Me and Julio
Mission trips are emotionally charged experiences. It’s almost impossible to give someone your time, energy, and support without feeling a deep emotional attachment to the place, the community, or the people.
Kathleen Gutierrez was the translator for the trip to Favorito, Cuba, but my four years of Spanish at the Jackson Hole Community School put me into a role of translating casual conversations and basic ideas. This meant that Kathleen had to do all the hard translating for Vacation Bible School or understanding how much we owed the church for our nights sleeping there, while I was able to go on lots of the side adventures!
Ryan Hutton shares his experience on the mission trip to Santa Maria Magdalena in Favorito, Cuba.
On one of those adventures, four people from our church group were going to the ice factory with Julio, a member of the Favorito church, and my mom wanted me to ask if the other groups that came were as much fun as we were. I translated this seemingly simple, light-hearted question, and I got a beautiful but heart-wrenching response. Julio told me that while groups from other churches came to help, they still saw themselves as above the Cuban people, and that more than anything, it made Julio and his family feel like a charity case. He said that the groups didn’t trust him, or were even afraid of him.
Then, with tears in his eyes, Julio told me that while he experienced that feeling with groups from other churches, he didn’t feel that way about us. He said that we trusted, respected, and believed in him on a more personal level. He said that Mike Keegan left his backpack in his house without a second thought about how valuable it was or how easily it would be for someone to take something unnoticed.
Mike saw Julio as his equal, someone deserving of respect not just someone who needed our help. Julio said we were not just related by church or by the contributions we had made to his community, but that we were friends and family who could never be driven apart.
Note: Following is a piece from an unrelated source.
TASK predicts that an O vacancy next to 2 substitutional N on 2 neighboring O sites, near the interface of amorphous HfO₂ on amorphous InGa₃Zn₂O₈ (in the amorphous HfO₂, 0.2 Å away from interface 1) (remark: one site in one model; shallow levels aren't counted; includes a wider rearrangement of the stack; the defect moves or rebonds away from this site; a nearby site is lower; a lower state of another sort isn't counted) has a most stable defect charge state with the Fermi energy at the amorphous InGa₃Zn₂O₈ valence-band edge of 4 e and a thermodynamically stable charge state for E_F at the a-InGa₃Zn₂O₈ CBM of 0.00 e. HSE06 on r²SCAN geometries predicts that an O atom (neighbours Ga at 1.87 Å (which has 3 O), In at 2.10 Å (5 O), Zn at 2.10 Å (5 O), Ga at 2.11 Å (5 O); 3.08 Å from the defect) at an O vacancy (charge +1; the missing O was bonded to 2 Ga and 1 Zn; nearest metals Ga at 1.7 Å, Zn at 1.9 Å, In at 2.8 Å, Ga at 2.8 Å and In at 3.4 Å) in amorphous InGaZnO4 (remark: a learned potential made the glass; this form is never the stable one in HSE06) has a s-projected atomic spin population (PAW sphere) of 0.005 electrons and a n_p↑ − n_p↓ within the atomic PAW sphere of 0.056 electrons. r²SCAN+rVV10 predicts that one N2 molecule in bond-switch-generated a-SiO₂ of normal density (site of lowest insertion energy in one supercell, nearest atom of the unperturbed glass 3.06 Å from its center, tightest contact N–O 2.94 Å, thermal motion neglected) (remark: the glass is a bond-switching model) has a harmonic wavenumber ν̃ of the highest-frequency guest mode in a rigid glass matrix of 2490 cm⁻¹, a 2nd highest harmonic frequency of the guest (host atoms fixed) of 150 cm⁻¹, a rigid-host harmonic frequency ω of guest mode 3 (in descending order of frequency) of 120 cm⁻¹, a 4th largest harmonic wavenumber of the guest species with the host immobilized of 100 cm⁻¹, a 5th largest harmonic wavenumber of the guest species with the host immobilized of 90 cm⁻¹ and a 6th largest harmonic wavenumber of the guest species with the host immobilized of 40 cm⁻¹. r²SCAN+rVV10 with PBEsol's Born charges and ε∞ gives anatase-phase TiO₂ with 1 Ga substituted for Ti and 1 H inserted interstitially in a cell of 8 formula units (space group P1, lowest-energy configuration sampled, fully relaxed at zero pressure, a ≤ b in the parent anatase frame, single domain, strain held fixed, 0 K) (remark: this method missed its lab check) a dielectric constant along b between fields of ±1 MV/cm of 52.8, a P_ind along b (E = 1 MV/cm, stiffer sense) of 4.51 μC/cm², a charged energy density for a b-axis field of 1 MV/cm with the dielectrically stiffer polarity of 2.22 J/cm³, an electric-field-induced polarisation under 1 MV/cm in the more polarisable sense of the b axis of 4.66 μC/cm² and an energy stored per unit volume in a 1 MV/cm field along the softer of the ±b directions of 2.32 J/cm³. LDA gives tetragonal (P42/nmc) ZrO2 with Ce on 12.5% of the cation sites, with the dopants filling adjacent cation planes in turn, normal to the polar phase's c axis (stress-free, Zr28Ce4O64 cell) a smallest of the three pseudocubic lattice parameters of 5.075 Å, a median of the three pseudocubic lattice parameters of 5.082 Å and a longest pseudocubic axis of 5.138 Å. LDA on r²SCAN+rVV10 geometries gives a T-phase (P42/nmc) Hf₀.₅Zr₀.₅O₂ (110) film with 2 layers of metal ions and vacuum on both sides (orientation referred to a 3.6 Å × 3.6 Å × 5.2 Å cell, cation planes alternately Hf and Zr, 2 surface O per 26 Å² on each face replaced with 2 F apiece) (remark: not checked against measurements; the film left that phase as it relaxed, and what it became depends on the search; the bare film was held to its symmetry) an E(products) − E(reactants) per O replaced by 2 F when the clean slab reacts with HF and liberates H₂O of -3.898 eV. rev-vdW-DF2//r²SCAN+rVV10 gives SiMe2Cl2 adsorbed on Si0.5Ge0.5(100)-(2×1), with one H on each dimer atom (coverage 0.82 per nm², intact) (remark: not checked against measurements; one random arrangement of the alloy) an adsorption energy E_ads (negative = exothermic) of -0.32 eV. optB88-vdW//rev-vdW-DF2 predicts that Ti(NH)I* on N/Ti-terminated TiN(100) (remark: the same calculation in rev-vdW-DF2 missed its lab check) has a ΔE_f [Ti(s), HI(g), NH₃(g), H₂(g) reference] of -2.71 eV. a collision-limit estimate on PBE0-D3(BJ) with Lindemann falloff predicts that the gas-phase reaction cyclo[C(CH3)(SiI3)CHCHCHCH] → cyclo[C(CH3)(SiI2)CHCHCHCH] + I (remark: not checked against measurements) has a log10 of the upper limit to the rate constant in s⁻¹ at 300 °C in 100 Pa of N₂ of -8.4. r²SCAN+rVV10//rev-vdW-DF2 gives the reaction Ir(MeCp)(chd)* + O* → Ir(cyclo[CH2CHCHCHCHCH])(MeCp)* + OH* on Ir(211) (chd: 1,3-cyclohexadiene) (remark: this method puts whole depositions too far uphill; a pose with a barely broken bond is lower) a reaction energy relative to isolated adsorbed species, without coadsorbate interactions of -1.11 eV. PBE0-D3(BJ)//ωB97X-D3(BJ) predicts that the gas-phase dissociative ionization e⁻ + Si(CH2SiMe3)Cl3 → SiCl3 + CH2SiMe3⁺ (rearranged) + 2 e⁻ (remark: not checked against measurements) has a thermochemical threshold E_th(0 K) of 10.32 eV. HSE06 on r²SCAN geometries gives hexagonal O1 Zn1 (#186) (wurtzite-type, sheared along [21̄1̄0] on (0001) with the remaining stresses relaxed to zero) (remark: the same calculation in r2SCAN missed its lab check) an ideal shear strength (estimated at the r2SCAN peak strain) of 8.03 GPa. r²SCAN+rVV10 gives a surface Ta atom (bonded to 5 N, and to O of the adsorbate; 0.5 Å below the adsorbate-free surface's top heavy atom; one of 2 alike) beside reacted H2O2 (split into 2 × OH (on Ta)) on clean c-TaN(100) with a distorted structure (0.65 nm⁻² coverage) (remark: the thin slab distorts; the surface is metastable, as it has a lower form; other products may be lower) a minimum bond distance r_min(Ta–N) of 2.20 Å, a d_max(Ta–N) of 2.32 Å and a bond length between surface Ta and adsorbate O of 1.97 Å. RPBE + Boltzmann transport predicts that L21 Cu₂ScAl (remark: the same calculation in r2SCAN missed its lab check) has a phonon-limited electrical resistivity at 295 K of 14.9 uOhm cm, a phonon-limited electrical resistivity at 373 K of 19.1 uOhm cm and a phonon-limited electrical resistivity at 673 K of 35.0 uOhm cm. harmonic transition-state theory on RPBE//rev-vdW-DF2 predicts that the surface reaction cyclo[C(CH₂CH₃)(O)CHCHCHCH](ads) → EtCp(ads) + O(ads) on Rh(111) has a log10 of the forward rate constant in s⁻¹ at 200 °C of 7.2, a log10 of the forward rate constant in s⁻¹ at 300 °C of 8.2, a log10 of the forward rate constant in s⁻¹ at 400 °C of 8.9 and a 300 °C reverse rate constant per site at unit coverages, log10(k/s⁻¹) of 1.0. r²SCAN+rVV10 predicts that the reaction HF(g) → F(surface) + 1/2 H2(g) on initially clean Al(100) after adsorption of 0.8 F atoms per nm² (1.27 nm² slab cell) (remark: this method missed its lab check) has an average reaction energy from zero to this coverage of -1.57 eV.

Three other members of the trip were with Julio and me on our way to the ice factory, and while they understood the message that I translated, they did not receive the full weight of what was said. I was listening to Julio say these things in his own language and with words and emotions that I could never translate to English for the others to fully understand.
Nothing can replace the week we spent with our Cuban friends in Favorito, and nothing can replace the relationship we have developed over the last five years.
In the eyes of the Julio and the community we are more than a brother or sister church; we are brothers and sisters with bonds that no one can break.